Only the lines from the beginning of the data below through the line that contains "Fermi level 0.193" should be repeated, exactly as written.
--- Available data Enclosed Below ---
Calculated properties

compound  symmetry  case  theory  remark  result  observed
NpAs2  P4/nmm  (100) surface, 3.9 Å film  r2SCAN meta-GGA  -  density of states within about 0.2 eV of the Fermi level 0.864 states/eV per atom; spin polarisation near the Fermi level 59.40 %; largest spin moment on one atom 3.348 μB  -
BiSc2S(11-20) slab  R-3m  3.8 Å film  GGA-PBEsol  -  density of states within about 0.2 eV of the Fermi level 0.703 states/eV per atom  -
HfZrNb2N4  P3m1  -  HSE06 hybrid DFT  -  density of states within about 0.2 eV of the Fermi level 0.158 states/eV per atom  -
ordered W0.5Mo0.5(010) slab  Amm2  4.4 Å film  AM05  doubtful  density of states within about 0.2 eV of the Fermi level 0.901 states/eV per atom  -
PdRh(11-20) slab  P3m1  6.8 Å film  optB88-vdW  doubtful  density of states within about 0.2 eV of the Fermi level 1.814 states/eV per atom  -
Zn2CuPdBa4(11-20) slab  P-6m2  11.2 Å film  GGA-PBEsol  -  density of states within about 0.2 eV of the Fermi level 0.899 states/eV per atom  -
Pd4PtTa2  C2/m  -  r2SCAN+SOC  -  density of states within about 0.2 eV of the Fermi level 0.490 states/eV per atom  -
SnZr3(111) slab  Pm-3m  15.3 Å film  r2SCAN meta-GGA  -  density of states within about 0.2 eV of the Fermi level 1.071 states/eV per atom  -
HfNi2Si(001) slab  Pmma  6.0 Å film  vdW-DF-cx  -  density of states within about 0.2 eV of the Fermi level 0.866 states/eV per atom  -
W4Mo  I4/m  -  HSE06 hybrid DFT  -  density of states within about 0.2 eV of the Fermi level 0.338 states/eV per atom  -
Fe2NiB  Pnma  (100) surface, 7.9 Å film  DFT-LDA  -  density of states within about 0.2 eV of the Fermi level 0.977 states/eV per atom; spin polarisation near the Fermi level -34.93 %; largest spin moment on one atom 2.738 μB  -
Sn4Rh(110) slab  Ccce  8.3 Å film  DFT-LDA  -  density of states within about 0.2 eV of the Fermi level 0.541 states/eV per atom  -
full-Heusler SnPd2Sc(110) slab  -  4.6 Å film  r2SCAN meta-GGA  -  density of states within about 0.2 eV of the Fermi level 0.570 states/eV per atom  -
ZrHf4C2N3  C2/m  -  HSE06 hybrid DFT  -  density of states within about 0.2 eV of the Fermi level 0.193 states/eV per atom  -
Ga2Pd2La(100) slab  P4/nmm  6.6 Å film  r2SCAN meta-GGA  -  density of states within about 0.2 eV of the Fermi level 0.524 states/eV per atom  -
LaYCu2Si2  P-3m1  (11-20) surface, 4.1 Å film  r2SCAN meta-GGA  doubtful: the cells may differ in a second way, such as a distortion that only some of them made, so their differences needn't come from the stated change  density of states within about 0.2 eV of the Fermi level 0.466 states/eV per atom  -
InMnTi2(110) slab  P4/mmm  8.5 Å film  HSE06 hybrid DFT  -  density of states within about 0.2 eV of the Fermi level 0.339 states/eV per atom  -
hcp Ba  P63/mmc  (0001) surface, 3.6 Å film  DFT-LDA  -  density of states within about 0.2 eV of the Fermi level 4.005 states/eV per atom  -
Ni2Sc3Mg2  -  thin (110)-oriented layer, about 11 Å thick (on the ordered crystal's own axes), with Cd for the outermost Mg  HSE06 hybrid DFT  -  density of states within about 0.2 eV of the Fermi level 0.593 states/eV per atom; spin polarisation near the Fermi level 9.79 %; largest spin moment on one atom 0.590 μB  -
PtIrZr4(101) slab  P4/mcc  8.4 Å film  GGA-PBEsol  -  density of states within about 0.2 eV of the Fermi level 1.182 states/eV per atom  -
Fe5Co4Ni  P4/m  (101) surface, 10.3 Å film  r2SCAN+rVV10  -  density of states within about 0.2 eV of the Fermi level 0.548 states/eV per atom; spin polarisation near the Fermi level -54.63 %; largest spin moment on one atom 3.237 μB  -
Ga3FeMg2(10-10) slab  P63/mmc  4.5 Å film  HSE06 hybrid DFT  -  density of states within about 0.2 eV of the Fermi level 0.301 states/eV per atom; largest spin moment on one atom 3.062 μB  -
Co4AgAl5  P4/mmm  (110) surface, 8.0 Å film  HISS  -  density of states within about 0.2 eV of the Fermi level 0.232 states/eV per atom  -
BiHgAs  -  thin (11-20)-oriented layer, about 8 Å thick, with In for the outermost Hg  v2-sregTM  -  density of states within about 0.2 eV of the Fermi level 0.247 states/eV per atom  -
Zn3CuHf4(110) slab  P4/mmm  11.4 Å film  GGA-PBEsol  -  density of states within about 0.2 eV of the Fermi level 0.943 states/eV per atom  -
tetragonal Heusler CoRh2Sb  -  -  PBEsol+SOC  -  density of states within about 0.2 eV of the Fermi level 0.616 states/eV per atom; largest spin moment on one atom 1.619 μB; largest orbital moment on one atom, in size 0.145 μB  ordered moment 1.95 μB (single crystal, for Co, 25 K, XMCD sum rules)
Al2MgBaSi(100) slab  Imm2  9.0 Å film  HISS  -  density of states within about 0.2 eV of the Fermi level 0.225 states/eV per atom  -
VCo2Ga  Fm-3m  (110) surface, 6.0 Å film  GGA-PBEsol  -  density of states within about 0.2 eV of the Fermi level 1.011 states/eV per atom; spin polarisation near the Fermi level 1.34 %  -
double perovskite MoFeCa2O6(010) slab  -  8.3 Å film  r2SCAN meta-GGA  doubtful  density of states within about 0.2 eV of the Fermi level 0.199 states/eV per atom; spin polarisation near the Fermi level -100 %; largest spin moment on one atom 3.556 μB  -
Ru2EuAs2(101) slab  I4/mmm  7.7 Å film  r2SCAN meta-GGA  -  density of states within about 0.2 eV of the Fermi level 1.024 states/eV per atom; spin polarisation near the Fermi level 41.04 %; largest spin moment on one atom 6.483 μB  -
Pt4CuSn  C2/m  (100) surface, 8.8 Å film  DFT-LDA  -  density of states within about 0.2 eV of the Fermi level 0.730 states/eV per atom  -
Mo3Zr2Ge4(010) slab  P21/c  10.2 Å film  r2SCAN meta-GGA  -  density of states within about 0.2 eV of the Fermi level 0.572 states/eV per atom  -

{"compound": "monoclinic Na4FeO2Cl3", "space_group": "P2/m, monoclinic", "method": "r2SCAN+U", "crystallographic density Dx [g cm⁻³]": 2.22, "decomposition energy (negative if stable) [meV/atom]": 157}
{"compound": "tetragonal sodium indium fluoride (NaInF4)", "space_group": "I41/amd, tetragonal", "method": "r²SCAN", "crystallographic density Dx [g cm⁻³]": 4.96, "decomposition energy (negative if stable) [meV/atom]": 6, "cohesive energy [eV atom⁻¹]": 4.03}
{"compound": "hexagonal Hf3Ta3NiGa2 intermetallic", "space_group": "P-62m, hexagonal", "method": "r²SCAN", "crystallographic density Dx [g cm⁻³]": 13.22, "decomposition energy (negative if stable) [meV/atom]": 74, "cohesive energy [eV atom⁻¹]": 6.26, "N(EF) [per eV per atom]": 0.63}
{"compound": "monoclinic mercuric bromoiodide (HgIBr)", "space_group": "C2/m, monoclinic", "method": "r2SCAN+rVV10", "crystallographic density Dx [g cm⁻³]": 6.34, "decomposition energy (negative if stable) [meV/atom]": 2, "cohesive energy [eV atom⁻¹]": 1.66}
{"compound": "trigonal CsFe(SO4)2", "space_group": "P-3, trigonal", "method": "r2SCAN+U", "crystallographic density Dx [g cm⁻³]": 3.43}
{"compound": "tetragonal TaCo8 intermetallic", "space_group": "I4/mmm, tetragonal", "system": "spin-paired calculation", "method": "r²SCAN", "crystallographic density Dx [g cm⁻³]": 11.17, "cohesive energy [eV atom⁻¹]": 4.76, "N(EF) [per eV per atom]": 1.773}
{"compound": "trigonal Ti4CrMn6Fe intermetallic", "space_group": "P-3m1, trigonal", "method": "r²SCAN", "crystallographic density Dx [g cm⁻³]": 6.19, "decomposition energy (negative if stable) [meV/atom]": 50, "cohesive energy [eV atom⁻¹]": 3.94, "N(EF) [per eV per atom]": 0.76}
{"compound": "rhombohedral LuMgNi4Sn2 intermetallic", "space_group": "R-3m, rhombohedral", "method": "r²SCAN", "crystallographic density Dx [g cm⁻³]": 9.18, "cohesive energy [eV atom⁻¹]": 4.23, "N(EF) [per eV per atom]": 0.51}
{"compound": "tetragonal tripotassium orthovanadate (K3VO4)", "space_group": "I-42m, tetragonal", "method": "r2SCAN+D3", "crystallographic density Dx [g cm⁻³]": 2.66, "decomposition energy (negative if stable) [meV/atom]": 44}
{"compound": "rhombohedral Ba2Ag11Al6 intermetallic", "space_group": "R-3m, rhombohedral", "system": "spin-paired calculation", "method": "r²SCAN", "crystallographic density Dx [g cm⁻³]": 7.21, "cohesive energy [eV atom⁻¹]": 3.17, "N(EF) [per eV per atom]": 0.341}
{"compound": "triclinic lithium rhodium oxide (Li3RhO3)", "space_group": "P-1, triclinic", "method": "r²SCAN", "crystallographic density Dx [g cm⁻³]": 4.61, "decomposition energy (negative if stable) [meV/atom]": 15, "cohesive energy [eV atom⁻¹]": 4.32}
{"compound": "orthorhombic barium manganese arsenide (Ba2Mn3As4)", "space_group": "Amm2, orthorhombic", "method": "r²SCAN", "crystallographic density Dx [g cm⁻³]": 5.55, "decomposition energy (negative if stable) [meV/atom]": 2, "cohesive energy [eV atom⁻¹]": 3.79}
{"compound": "monoclinic divanadium pentoxide (V2O5)", "space_group": "Cc, monoclinic", "experiment": "V2O5 (Pmmn): cohesive energy = 5.68 eV per atom (atomization enthalpy at 298 K, from measured heats, thermochemical cycle); V2O5 (orthorhombic, Pmmn): density = 3.352 g/cm³ (298 K)", "method": "r²SCAN", "crystallographic density Dx [g cm⁻³]": 4.08, "cohesive energy [eV atom⁻¹]": 5.78}
{"compound": "trigonal cobaltous fluoride (CoF2)", "space_group": "P3221, trigonal", "experiment": "CoF2 (P42/mnm): density = 4.46 g/cm³ (298 K)", "method": "r2SCAN+U", "crystallographic density Dx [g cm⁻³]": 3.97, "decomposition energy (negative if stable) [meV/atom]": 215}
{"compound": "rhombohedral Ge2TeSe", "space_group": "R3m, rhombohedral", "method": "r2SCAN+rVV10", "crystallographic density Dx [g cm⁻³]": 5.84, "decomposition energy (negative if stable) [meV/atom]": 53, "cohesive energy [eV atom⁻¹]": 3.43}
{"compound": "triclinic scandium chromium vanadium oxide (ScCrVO7)", "space_group": "P1, triclinic", "method": "r2SCAN+U", "crystallographic density Dx [g cm⁻³]": 2.95, "decomposition energy (negative if stable) [meV/atom]": 15}
{"compound": "monoclinic cesium mercury chloride (CsHg4Cl5)", "space_group": "Cm, monoclinic", "method": "r2SCAN+rVV10", "crystallographic density Dx [g cm⁻³]": 5.93, "decomposition energy (negative if stable) [meV/atom]": 37, "cohesive energy [eV atom⁻¹]": 2.05}
{"compound": "rhombohedral barium europium oxide (Ba2EuO3)", "space_group": "R-3m, rhombohedral", "method": "r2SCAN+rVV10", "crystallographic density Dx [g cm⁻³]": 7.04, "decomposition energy (negative if stable) [meV/atom]": 22, "cohesive energy [eV atom⁻¹]": 5.47, "N(EF) [per eV per atom]": 0.46}
{"compound": "orthorhombic chromium beryllium silicide (Cr2Be3Si)", "space_group": "Cmcm, orthorhombic", "method": "r²SCAN", "crystallographic density Dx [g cm⁻³]": 4.44, "decomposition energy (negative if stable) [meV/atom]": 57, "cohesive energy [eV atom⁻¹]": 4.05, "N(EF) [per eV per atom]": 0.40}
{"compound": "cubic bismuth(III) fluoride (BiF3)", "space_group": "Pm-3m, cubic", "experiment": "BiF3 (cubic, Fm-3m): density = 8.3 g/cm³ (298 K); BiF3 (phase not stated): cohesive energy = 3.47 eV per atom (heats of formation)", "method": "r²SCAN", "crystallographic density Dx [g cm⁻³]": 4.76, "cohesive energy [eV atom⁻¹]": 3.73}
{"compound": "A15 Nb3Sb", "experiment": "density = 9.126 g/cm³ (β-W)", "method": "GGA-PBE", "crystallographic density Dx [g cm⁻³]": 8.96, "decomposition energy (negative if stable) [meV/atom]": -117, "cohesive energy [eV atom⁻¹]": 6.20, "N(EF) [per eV per atom]": 0.38}
{"compound": "monoclinic cesium nickel chloride (Cs3NiCl5)", "space_group": "C2/m, monoclinic", "method": "r2SCAN+U", "crystallographic density Dx [g cm⁻³]": 3.41, "decomposition energy (negative if stable) [meV/atom]": 40}
{"compound": "monoclinic yttrium gold chloride (YAuCl6)", "space_group": "C2, monoclinic", "method": "r²SCAN", "crystallographic density Dx [g cm⁻³]": 3.36, "decomposition energy (negative if stable) [meV/atom]": 62, "cohesive energy [eV atom⁻¹]": 3.38}
{"compound": "cubic potassium lithium iridium oxide (K2LiIrO6)", "space_group": "Fm-3m, cubic", "method": "r²SCAN", "crystallographic density Dx [g cm⁻³]": 4.87, "cohesive energy [eV atom⁻¹]": 3.89}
--- End of Enclosed Available data ---
Problem solution:
Calculated properties

compound  symmetry  case  theory  remark  result  observed
NpAs2  P4/nmm  (100) surface, 3.9 Å film  r2SCAN meta-GGA  -  density of states within about 0.2 eV of the Fermi level 0.864 states/eV per atom; spin polarisation near the Fermi level 59.40 %; largest spin moment on one atom 3.348 μB  -
BiSc2S(11-20) slab  R-3m  3.8 Å film  GGA-PBEsol  -  density of states within about 0.2 eV of the Fermi level 0.703 states/eV per atom  -
HfZrNb2N4  P3m1  -  HSE06 hybrid DFT  -  density of states within about 0.2 eV of the Fermi level 0.158 states/eV per atom  -
ordered W0.5Mo0.5(010) slab  Amm2  4.4 Å film  AM05  doubtful  density of states within about 0.2 eV of the Fermi level 0.901 states/eV per atom  -
PdRh(11-20) slab  P3m1  6.8 Å film  optB88-vdW  doubtful  density of states within about 0.2 eV of the Fermi level 1.814 states/eV per atom  -
Zn2CuPdBa4(11-20) slab  P-6m2  11.2 Å film  GGA-PBEsol  -  density of states within about 0.2 eV of the Fermi level 0.899 states/eV per atom  -
Pd4PtTa2  C2/m  -  r2SCAN+SOC  -  density of states within about 0.2 eV of the Fermi level 0.490 states/eV per atom  -
SnZr3(111) slab  Pm-3m  15.3 Å film  r2SCAN meta-GGA  -  density of states within about 0.2 eV of the Fermi level 1.071 states/eV per atom  -
HfNi2Si(001) slab  Pmma  6.0 Å film  vdW-DF-cx  -  density of states within about 0.2 eV of the Fermi level 0.866 states/eV per atom  -
W4Mo  I4/m  -  HSE06 hybrid DFT  -  density of states within about 0.2 eV of the Fermi level 0.338 states/eV per atom  -
Fe2NiB  Pnma  (100) surface, 7.9 Å film  DFT-LDA  -  density of states within about 0.2 eV of the Fermi level 0.977 states/eV per atom; spin polarisation near the Fermi level -34.93 %; largest spin moment on one atom 2.738 μB  -
Sn4Rh(110) slab  Ccce  8.3 Å film  DFT-LDA  -  density of states within about 0.2 eV of the Fermi level 0.541 states/eV per atom  -
full-Heusler SnPd2Sc(110) slab  -  4.6 Å film  r2SCAN meta-GGA  -  density of states within about 0.2 eV of the Fermi level 0.570 states/eV per atom  -
ZrHf4C2N3  C2/m  -  HSE06 hybrid DFT  -  density of states within about 0.2 eV of the Fermi level 0.193 states/eV per atom  -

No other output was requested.